Very enticing, but not the right trail:

We passed clear lakes that were teaming with native, not stocked, trout (as we could tell by the white stripe on their fins) and headed towards a steep headwall with lingering snow, probably from last winter! It was a lovely area, but we seemed to be hiking towards a dead end. We crossed the stream to try what looked like a bigger trail, and met up with another hiker who gave us her battered map, and informed us that we weren’t even near the loop trail, but we could pick it up with about a mile of overland travel.

Finally on the trail, the hiking was pleasant. The loop is primarily composed of old mining roads, so they are wide and level. As advertised, we passed lake after lake, with gorgeous rust colored mountains around them. But, contrary to what we had heard, it was not all flat and easy. There were a couple steep drop offs down the sides of cliffs, with no real trail down them. And, there were a lot more areas of loose scree, probably the remnants of mining operations that dynamited out the mountains, where walking was treacherous. (A quick update on my ankle that I busted in March….still giving me some fits. As I look back on the incident, I think I may have had a hairline fracture, and it’s not exactly healed. I can hike all I want on level ground, but I still have to be really gentle on lumpy stuff, because that ankle just wants to twist over again.) Still, the varied terrain was gorgeous, and it was cool to experience so many types of geology in such a short hike.

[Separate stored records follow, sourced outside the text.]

Calculations on neutral interstitial Zn in hexagonal SZn (36-atom cell, S-rich) with r2SCAN yield an energy of formation of 5.4 eV.

Calculations on an atomically thin sheet of SbScSe2Te with HSE12s yield a theoretical largest energy gap near the Fermi level of 1.527 eV and a theoretical E_gap (HOMO-LUMO) of 1.527 eV.

With PBEsol, we obtain for In6PSb5 (C2/m) an E_f of 0.0 eV/atom.

Calculations on C2InPTi4 (P-6m2) with TASK yield a density of states within about 0.2 eV of the Fermi energy of 0.444 states/eV per atom.

With r2SCAN, we obtain for the Fe4P2Sc (001) surface (P42/mnm) (8.8 Å film) (remark: doubtful) a WF of 4.1 eV.

Calculations on Ti2GeN (R-3m) with r2SCAN yield a density of states within about 0.2 eV of the Fermi energy of 0.613 states/eV per atom and a ⟨vF⟩ of 4.161 10⁵ m/s.

With PBEsol, we obtain for Zn substituting for Al in NaAlF4 (P21/m) (1 in 4) a cell parameter a of 3.685 angstrom, a b of 5.302 angstrom, a c-axis lattice parameter of 7.662 angstrom, a mean distance between the dopant and its 6 nearest neighbours of 1.948 angstrom and a ΔV/V (per-atom volumes) of 0.311 %.

Calculations on Cl replacing C in CN5Ti2W4 (P3m1) (1 in 4) with HSE06 (remark: doubtful: this method may have relaxed the cell to another structure than the given one) yield a ΔE_sub of 1.9 eV.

Forest Service cabin overlooking Saddlebag Lake:

We hiked all the way around this!:


…………………………………………………

Fall has pretty much come and gone at our elevation in the past week and a half. The whole canyon was filled with yellows and oranges, and then a cold front came in on Sunday and Monday. We had snow flurries all day Sunday, and temps down in the teens overnight. Those cold temperatures turned most of the leaves brown, and they are starting to drop off. I went out for a walk one morning at the height of the colors earlier in the week, and got some great pictures of fall in the Eastern Sierra.

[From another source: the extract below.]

Calculated properties

We ran WC on GeSiO4 (space group P-421m) (+1% uniaxial strain along [001]) and found that its calculated minimum direct band gap is 2.833 eV.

The final day of the season for Rock Creek Lakes Resort is this coming Monday, 10/10. After it’s closed, we will winterize the cabins, pack away all the outside gear, and do deep cleans on the restaurant, kitchen, and store. It’s hard to believe, but we we will only be here about 2 more weeks from this point. Then, we skedaddle for warmer weather! It’s going to be so strange to head through Southern California and on to Tucson, because they are still in the 90s! But, we are most ready to work on our tans!